Your First Compute Shader
This tutorial renders an animated plasma effect by dispatching a compute shader directly to the swapchain texture — no graphics pipeline, no vertex buffers, no render passes.
The Shader
The compute shader uses goldy_exp virtual entry points. It reads uniforms via BufRO<Uniforms> and writes pixels to the swapchain texture via DirectSpatial<float4>:
import goldy_exp;
struct Uniforms {
uint width;
uint height;
float time;
float _padding;
};
[goldy_compute]
[numthreads(8, 8, 1)]
void cs_main(BufRO<Uniforms> uniforms_buf, DirectSpatial<float4> output, ThreadId tid) {
Uniforms u = uniforms_buf[0];
if (tid.x >= u.width || tid.y >= u.height)
return;
float2 uv = float2(float(tid.x) / float(u.width),
float(tid.y) / float(u.height));
float2 p = uv * 2.0 - 1.0;
p.x *= float(u.width) / float(u.height);
float t = u.time;
float v = 0.0;
v += sin(p.x * 6.0 + t);
v += sin(p.y * 6.0 + t * 1.3);
v += sin((p.x + p.y) * 4.0 + t * 0.7);
v += sin(length(p) * 8.0 - t * 2.0);
v *= 0.25;
float3 col = float3(0.5 + 0.5 * sin(v * 3.14159 + 0.0),
0.5 + 0.5 * sin(v * 3.14159 + 2.094),
0.5 + 0.5 * sin(v * 3.14159 + 4.188));
output[tid.xy] = float4(col, 1.0);
}
Key points:
BufRO<Uniforms>is a read-only structured buffer. Index with[0]to load the single element.DirectSpatial<float4>is anRWTexture2D<float4>— write to it withoutput[tid.xy].ThreadIdmaps toSV_DispatchThreadID. Each thread handles one pixel.- The
[goldy_compute]attribute tells the Goldy compiler to wire up bindless slots automatically.
Rust Side
Uniform Buffer
Define the uniform struct on the Rust side with matching layout:
#![allow(unused)] fn main() { #[repr(C)] #[derive(Clone, Copy, bytemuck::Pod, bytemuck::Zeroable)] struct Uniforms { width: u32, height: u32, time: f32, _padding: f32, } impl goldy::StructuredBufferElement for Uniforms {} }
Create the buffer with DataAccess::Scattered so it gets a bindless descriptor:
#![allow(unused)] fn main() { let uniform_buffer = Buffer::with_data( &device, &[Uniforms { width, height, time: 0.0, _padding: 0.0 }], DataAccess::Scattered, )?; }
Pass a typed &[Uniforms] slice, not raw bytes. Buffer::with_data::<T> uses size_of::<T>() as the structured-buffer stride, which backends rely on for correct addressing.
Compute Pipeline
Compile the Slang source and create a ComputePipeline:
#![allow(unused)] fn main() { let shader = ShaderModule::from_slang(&device, COMPUTE_SHADER)?; let compute_pipeline = ComputePipeline::new(&device, &shader)?; }
Rendering a Frame
Each frame follows this pattern: update uniforms, acquire the swapchain texture, build a TaskGraph, submit, present.

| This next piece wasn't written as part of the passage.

Computed values

Compound	Symmetry	Functional	Refractive index at long wavelengths	Electronic permittivity	Refractive index at 589 nm	Birefringence at long wavelengths	Birefringence at 589 nm	Abbe number
Ba₂As₂O₇	P1̄	r²SCAN shifted to the HSE06 gap	1.73	2.98	1.75	0.014	0.015	53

#![allow(unused)] fn main() { fn render_frame(state: &mut RenderState) -> Result<()> { let (width, height) = state.surface.size(); let elapsed = state.start_time.elapsed().as_secs_f32(); state.uniform_buffer.write( 0, bytemuck::bytes_of(&Uniforms { width, height, time: elapsed, _padding: 0.0, }), )?; let frame = state.surface.begin()?; let texture = frame.texture(); let wg_x = width.div_ceil(8); let wg_y = height.div_ceil(8); let uniform_handle = state.uniform_buffer .bindless_srv_handle() .expect("Uniform buffer has no bindless SRV handle"); let texture_handle = texture .bindless_handle() .expect("Surface texture has no bindless handle"); let mut graph = TaskGraph::new(); graph .node("compute", &state.compute_pipeline) .bind_buffer(&state.uniform_buffer, NodeAccess::Read) .bind_resources_raw(&[uniform_handle.index(), texture_handle.index()]) .dispatch(wg_x, wg_y, 1); frame.submit_compute(&graph)?; frame.present()?; Ok(()) } }
Step by Step
Update uniforms — Buffer::write uploads new time/size values each frame.
Acquire the frame — surface.begin() returns a Frame. frame.texture() gives you the swapchain Texture for this frame.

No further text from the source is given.